» Problem requirements:
Wherever the string "ordered" shows up in the records below, return that line.

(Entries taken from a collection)
* tetragonal Mn4FeGe3 [No. 123]: HSEsol total magnetic moment per atom 2.3 Bohr magnetons per atom [measured: Mn0.8Fe0.2Ge0.6 (alloy, P63/mcm): saturation moment per atom = 1.312 μB (Sucksmith balance)]
* ReFeB2 [Amm2]: SevenNet-l3i5 (machine-learned potential) minimum optical phonon frequency ω_min at the Γ point (imaginary modes negative) 104.4 cm-1
* monoclinic Ca2N2S [No. 15]: LDA V/N 16 Å3/atom
* hcp elemental barium, initial space group Cmcm: HSE06 D(E) averaged from about 0.2 eV below to about 0.2 eV above EF 1.135 states/eV per atom
* monoclinic ordered Al0.5In1.5SSe2 [No. 8], lattice parameters set to AlGa3S2Se4 values: PBEsol (remark: without LO-TO splitting) highest Γ-point phonon frequency 480 cm-1
* monoclinic Al4AgCuSr2Si2 [No. 5]: PBEsol (remark: doubtful: it relaxed to a cell whose proportions differ from the given one's by over 8%) polycrystalline longitudinal sound velocity 5.678 km/s, aggregate shear-wave velocity VS 3.405 km/s, θD from elastic constants 416.3 K
* tetragonal Ga4As2BiP [No. 82]: r2SCAN a-axis lattice constant 5.777 Å, c lattice constant 11.54 Å, mass density 5.765 g/cc, mean nearest-neighbour distance 2.455 Å, minimum first-shell distance around Ga 2.406 Å, distance from gallium to the furthest atom in its first coordination sphere 2.663 Å
* orthorhombic ordered Hg0.4Zn0.6S0.4Te0.6 [No. 44], -1% [100] uniaxial strain: r2SCAN E_strain 0.528 meV per atom, applied uniaxial stress (σ > 0 for tension) -0.622 GPa
* tetragonal Al2AgNiRu [No. 107], (001) biaxial strain, ε = +1.5%: HSE06 computed band-gap energy 0.0 eV
* HfZrTi2Nb2N6 [Amm2]: HSE12s (remark: doubtful: the cell and its end members may not have kept one structure) excess enthalpy over a mechanical mixture of I4mm ZrTiNbN3 and I4mm HfTiNbN3 0.214 meV per atom
* AuGeBi [P3m1]: r2SCAN E_f 0.1 eV per atom
* Cs2CaCl4 [I4/mmm]: LDA V/N 32 Å3/atom
* monoclinic magnesium metastannate (MgSnO3) [No. 11], (001) biaxial strain, ε = +1.5%: optB88-vdW computed band-gap energy 1.5 eV [measured: MgSnO3 (phase not stated): optical gap = 3.38 eV (film, direct allowed, spray-deposited from 1:1 Mg:Sn solution, annealed at 500 C, Tauc plot)]
* In2AlP3 [P3m1]: r2SCAN computed minimum direct band gap 1.689 eV
* monoclinic Al2InAs2Sb [No. 6], lattice parameters set to GaAl2As2Sb values: B1WC computed minimum direct band gap 1.164 eV
* monoclinic MoNbTiSi6 [No. 3]: LDA (remark: doubtful: it includes the strain energy of another functional's geometry) E_f -0.6 eV per atom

» Response to this exercise:
* monoclinic ordered Al0.5In1.5SSe2 [No. 8], lattice parameters set to AlGa3S2Se4 values: PBEsol (remark: without LO-TO splitting) highest Γ-point phonon frequency 480 cm-1
* orthorhombic ordered Hg0.4Zn0.6S0.4Te0.6 [No. 44], -1% [100] uniaxial strain: r2SCAN E_strain 0.528 meV per atom, applied uniaxial stress (σ > 0 for tension) -0.622 GPa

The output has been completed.